#### [Action item]
According to the review comment on SparkTable below, in how many ways can a `SparkTable` be initialized?

#### [Extracted text]
Re: [PR] Spark: Fix SparkTable to use name and effective snapshotID for comparing [iceberg]

via GitHub Fri, 02 Feb 2024 02:48:48 -0800


wooyeong commented on code in PR #9455:
URL: https://github.com/apache/iceberg/pull/9455#discussion_r1475886118



##########
spark/v3.5/spark/src/main/java/org/apache/iceberg/spark/source/SparkTable.java:
##########
@@ -405,15 +407,18 @@ public boolean equals(Object other) {
       return false;
     }
 
-    // use only name in order to correctly invalidate Spark cache
+    // use name only unless branch/snapshotId is given in order to correctly 
invalidate Spark cache
+    // when branch or snapshotId is given, it's time travel
     SparkTable that = (SparkTable) other;
-    return icebergTable.name().equals(that.icebergTable.name());
+    return icebergTable.name().equals(that.icebergTable.name())
+        && Objects.equals(snapshotId, that.snapshotId);

Review Comment:
   I've organized my thoughts.
   
   Currently, we are working on an issue that arises when comparing two 
different `SparkTable` objects.
   
   A `SparkTable` can be initialized in three ways:
   - `main` branch (when neither `branch` nor `snapshotId` is provided)
   - Specific branch (when a `branch` is provided)
   - Specific snapshot (when a `snapshotId` is provided)
   
   When a snapshotId is provided, since the snapshotId is immutable, we can 
simply compare the two snapshots. In other cases, it's when a branch is 
provided. (`main` (where `branch` is null) or specific branch is given)
   
   If the branches of the two SparkTables are different, I believe it is 
correct to consider them as different objects. This is because if a branch is 
specified, the user has intentionally created distinct table objects, and that 
intention should be respected. Therefore, using the name of the branch to 
compare is reasonable.
   
   I've looked into the impact of CachingCatalog and refreshEagerly.

#### [Data for review]
{"compound": "amorphous Si3N4 with 4.3 NH2 and 4.3 NH per nm²", "system": "reaction NH2* + aniline → NHPh* + NH3, 1.16 nm² cell, gas at 10 Pa", "method": "transition-state theory on r2SCAN+rVV10", "remark": "this method missed its lab check on sticking probabilities; its edge-sharing tetrahedra may be unusually reactive; one patch of a glass that a learned potential made; the adsorbed and transition states count from slightly different forms of the surface; the slab has a lower form; with estimated vibrations", "Arrhenius parameter Ea for the rate constant from the adsorbed state at 250 °C [eV]": 1.80, "lg(A/s⁻¹) for the forward reaction of the adsorbed reactant, T = 250 °C": 11.6, "log10 of the first-order rate constant for reaction of the adsorbed species, in s⁻¹, at 250 °C": -5.7}
{"compound": "a-SiO2 with a surface OH coverage of 4.1 per nm²", "system": "reaction O-H* + HfCp(NMe2)3 → O-Hf(C5H5)(NMe2)2* + HNMe2 (HfCp(NMe2)3 = (cyclopentadienyl)tris(dimethylamido)hafnium) at a full inhibitor layer of trimethoxy(phenyl)silane (bound by SiPh(OMe)3 + H* → SiC8H11O2* + CH4O; 2.1 per nm²), less one molecule per cell,, surface cell area 1.45 nm², p = 10 Pa", "method": "transition-state theory on optB88-vdW//r2SCAN+rVV10", "remark": "not checked against measurements; one patch of a glass that a learned potential made; the reference layer relaxed to a lower form; the slab has a lower form; with estimated vibrations", "Arrhenius parameter Ea for the rate constant from the adsorbed state at 250 °C [eV]": 0.25, "log10 of the first-order rate constant for reaction of the adsorbed species, in s⁻¹, at 250 °C": 9.6, "log10 of the back-reaction rate constant in s⁻¹ at 250 °C": 8.5, "lg of the reactive collision probability at the surface at 250 °C": 0.0}
{"compound": "a-HfO2 with a surface OH coverage of 6.7 per nm²", "system": "reaction [C4H4N]* + HfCp(NMe2)3 → NMe2* + [C4H4N]Hf(C5H5)(NMe2)2 (HfCp(NMe2)3 = (cyclopentadienyl)tris(dimethylamido)hafnium) at a full inhibitor layer of pyrrole (bound by pyrrole + OH* → C4H4N* + H2O; 3.3 per nm²), surface cell area 1.19 nm², p = 10 Pa", "method": "transition-state theory on optB88-vdW//r2SCAN+rVV10", "remark": "not checked against measurements; an unconfirmed saddle; one patch of a glass that a learned potential made; with estimated vibrations", "Arrhenius parameter Ea for the rate constant from the adsorbed state at 250 °C [eV]": 1.38, "log10 of the first-order rate constant for reaction of the adsorbed species, in s⁻¹, at 250 °C": -3.8, "log10 of the back-reaction rate constant in s⁻¹ at 250 °C": -0.5, "lg of the reactive collision probability at the surface at 250 °C": -11.8}
{"compound": "bare Ru(0001)", "system": "reaction [C4H9S]* + AlMe2(OiPr) → Me* + [C4H9S]AlMe(OiPr) (AlMe2(OiPr) = isopropoxodimethylaluminium) at a full inhibitor layer of butanethiol (bound by BuSH → C4H9S* + ½ H2; 5.7 per nm²), 1.57 nm² cell, gas at 10 Pa", "method": "transition-state theory on r2SCAN+rVV10", "remark": "not checked against measurements; from a constrained structure, not a true saddle; with estimated vibrations", "Arrhenius parameter Ea for the rate constant from the adsorbed state at 250 °C [eV]": 2.06, "lg(A/s⁻¹) for the forward reaction of the adsorbed reactant, T = 250 °C": 11.0, "log10 of the first-order rate constant for reaction of the adsorbed species, in s⁻¹, at 250 °C": -8.9, "lg of the reactive collision probability at the surface at 250 °C": -23.2}
{"compound": "clean TiN(100)", "system": "reaction Zr(NMe2)4 → C8H23N4Zr* + H* (by C-H scission, on the surface's metal atoms; Zr(NMe2)4 = tetrakis(dimethylamido)zirconium) at a full inhibitor layer of aniline (bound by aniline → C6H6N* + ½ H2; 4.5 per nm²), surface cell area 1.78 nm², p = 10 Pa", "method": "transition-state theory on r2SCAN+rVV10", "remark": "not checked against measurements; a higher saddle may lie on the way; an unconfirmed saddle; its electronic state is in doubt; with estimated vibrations", "Arrhenius parameter Ea for the rate constant from the adsorbed state at 250 °C [eV]": 2.87, "lg(A/s⁻¹) for the forward reaction of the adsorbed reactant, T = 250 °C": 7.4, "log10 of the first-order rate constant for reaction of the adsorbed species, in s⁻¹, at 250 °C": -20.2}
{"compound": "bare W(110)", "system": "reaction [C7H7N]H* + Hf(NMe2)4 → [C7H7N]Hf(NMe2)3* + HNMe2 (Hf(NMe2)4 = tetrakis(dimethylamido)hafnium) at a full inhibitor layer of p-toluidine (bound by toluidine → C7H8N* + ½ H2; 2.0 per nm²), 1.48 nm² cell, gas at 10 Pa", "method": "transition-state theory on rev-vdW-DF2//r2SCAN+rVV10", "remark": "not checked against measurements; with estimated vibrations", "Arrhenius parameter Ea for the rate constant from the adsorbed state at 250 °C [eV]": 0.48, "log10 of the first-order rate constant for reaction of the adsorbed species, in s⁻¹, at 250 °C": 3.8, "log10 of the back-reaction rate constant in s⁻¹ at 250 °C": 8.7, "lg of the reactive collision probability at the surface at 250 °C": -8.4}
{"compound": "amorphous Al2O3 with 7.2 OH per nm²", "system": "reaction O-H* + Hf(MeCp)2Me(OMe) → O-Hf(MeCp)2(OMe)* + CH4 (Hf(MeCp)2Me(OMe) = methoxo(methyl)bis(methylcyclopentadienyl)hafnium), 2.22 nm² cell, gas at 10 Pa", "method": "transition-state theory on optB88-vdW//r2SCAN+rVV10", "remark": "r2SCAN+rVV10 missed its lab check on sticking probabilities; includes a rearrangement of the surface; one patch of a glass that a learned potential made; the slab has a lower form", "Arrhenius parameter Ea for the rate constant from the adsorbed state at 250 °C [eV]": 0.53, "log10 of the first-order rate constant for reaction of the adsorbed species, in s⁻¹, at 250 °C": 8.1}
{"compound": "pristine Cu(111)", "system": "reaction [CH3O3S]* + Ru(tmm)(CO)3 → [CH3O3S]Ru(tmm)(CO)2* + CO (Ru(tmm)(CO)3 = tricarbonyl(trimethylenemethane)ruthenium) at a full inhibitor layer of methanesulfonic acid (bound by MeSO3H → CH3SO3* + ½ H2; 5.4 per nm²), surface cell area 1.48 nm², p = 10 Pa", "method": "transition-state theory on r2SCAN+rVV10", "remark": "not checked against measurements; an unconfirmed saddle; the reference layer relaxed to a lower form; with estimated vibrations", "Arrhenius parameter Ea for the rate constant from the adsorbed state at 250 °C [eV]": 1.87, "lg(A/s⁻¹) for the forward reaction of the adsorbed reactant, T = 250 °C": 13.0, "log10 of the first-order rate constant for reaction of the adsorbed species, in s⁻¹, at 250 °C": -5.0, "log10 of the back-reaction rate constant in s⁻¹ at 250 °C": 7.5, "lg of the reactive collision probability at the surface at 250 °C": -18.8}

Computed values

trigonal Cr₆O (P3̄1m, trigonal) | GGA-PBEsol | softest optical mode frequency at q = 0 (negative if unstable): 111.9 cm⁻¹
SnGe7C4 (P3m1), +1% uniaxial strain along [11-20], other dimensions held | PET-MAD-S 1.6 (machine-learned potential) | softest optical mode frequency at q = 0 (negative if unstable): 51.45 cm⁻¹
cubic F₆FeLa (Fm3̄m, cubic), (110) biaxial strain, ε = -0.8% | PET-OMat-S (machine-learned potential) | softest optical mode frequency at q = 0 (negative if unstable): -33.77 cm⁻¹
rhombohedral Al₄AsGaSb₄ (R3m, rhombohedral) | r²SCAN | softest optical mode frequency at q = 0 (negative if unstable): 39.64 cm⁻¹
orthorhombic CrIrRu₅Ti (Amm2, orthorhombic), at 16 GPa | PET-OMat-S (machine-learned potential) | softest optical mode frequency at q = 0 (negative if unstable): 111.9 cm⁻¹
cubic HfIrMnRh (F4̄3m, cubic) | r²SCAN | softest optical mode frequency at q = 0 (negative if unstable): 153.6 cm⁻¹
CdSnO3 (Cmcm), on the lattice of SrSnO3 | HISS | softest optical mode frequency at q = 0 (negative if unstable): -36.75 cm⁻¹
hexagonal AlAsHNa (P6₃mc, hexagonal), with the lattice vectors of NaAlPH | HSE06 | softest optical mode frequency at q = 0 (negative if unstable): 64.56 cm⁻¹
orthorhombic S₂SeY₂ (Immm, orthorhombic), with the lattice vectors of Sc₂S₂Se | GGA-PBEsol | softest optical mode frequency at q = 0 (negative if unstable): 26.41 cm⁻¹ | relative permittivity εr (electronic contribution, averaged over directions): 8.643 | polarization-averaged long-wavelength refractive index: 2.940
tetragonal BaGe₃Pd (I4mm, tetragonal), -3% [110] uniaxial strain, lateral dimensions fixed | r²SCAN | softest optical mode frequency at q = 0 (negative if unstable): 99.95 cm⁻¹
RbMgInBr6 (P312) | r²SCAN | softest optical mode frequency at q = 0 (negative if unstable): 43.98 cm⁻¹ | relative permittivity εr (electronic contribution, averaged over directions): 2.911 | polarization-averaged long-wavelength refractive index: 1.706 | Δn (ne − no): -0.127
trigonal C₆Mo₃Si₂Ti (P3m1, trigonal), uniaxially strained by +0.75% along [0001] | r²SCAN | softest optical mode frequency at q = 0 (negative if unstable): 49.60 cm⁻¹
tetragonal As₂BaLiSc (I4̄m2, tetragonal) | GGA-PBEsol | softest optical mode frequency at q = 0 (negative if unstable): 67.49 cm⁻¹
wurtzite OZn (P6₃mc, hexagonal), +4.5% shear deformation between [11̄00] and [112̄0] | HSE06 | softest optical mode frequency at q = 0 (negative if unstable): 96.45 cm⁻¹
monoclinic F₄H₂Hg (C2/m, monoclinic) | HSE06+D3 | softest optical mode frequency at q = 0 (negative if unstable): 81.81 cm⁻¹
monoclinic La₂S₃ (C2/m, monoclinic) | GGA-PBEsol | softest optical mode frequency at q = 0 (negative if unstable): 48.42 cm⁻¹
tetragonal FeNiPt₂ (P4/mmm, tetragonal) | r²SCAN | softest optical mode frequency at q = 0 (negative if unstable): 103.2 cm⁻¹
Ti2VC2Si (P-6m2) | GGA-PBEsol | softest optical mode frequency at q = 0 (negative if unstable): 100.8 cm⁻¹ | basal-plane resistivity due to electron-phonon scattering at room temperature: 36.22 μΩ cm | c-axis ρe-ph at room temperature: 43.13 μΩ cm | e-ph coupling constant: 0.383 | electron MFP at room temperature: 4.950 nm
tetragonal InLuOSe₂ (P4/nmm, tetragonal), with the lattice vectors of LaInOSe₂ | r²SCAN | softest optical mode frequency at q = 0 (negative if unstable): -50.88 cm⁻¹
tetragonal NbRu₆Si₄W (I4/mmm, tetragonal), at 4 GPa | GGA-PBEsol | softest optical mode frequency at q = 0 (negative if unstable): 74.90 cm⁻¹
tetragonal Cl₈HfTh (I4̄m2, tetragonal) | r²SCAN | softest optical mode frequency at q = 0 (negative if unstable): 33.26 cm⁻¹
trigonal Pt₂RhSn₂ (P3̄m1, trigonal), with the lattice vectors of RhPt₂Ga₂ | r²SCAN | softest optical mode frequency at q = 0 (negative if unstable): 89.55 cm⁻¹
tetragonal IrTi₂ (I4/mmm, tetragonal) | GGA-PBEsol | softest optical mode frequency at q = 0 (negative if unstable): 177.4 cm⁻¹
D022 VAl3 (I4/mmm), +6.75% shear strain between [100] and [001] | r²SCAN | softest optical mode frequency at q = 0 (negative if unstable): 224.6 cm⁻¹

#### [Response to this exercise]
Three ways.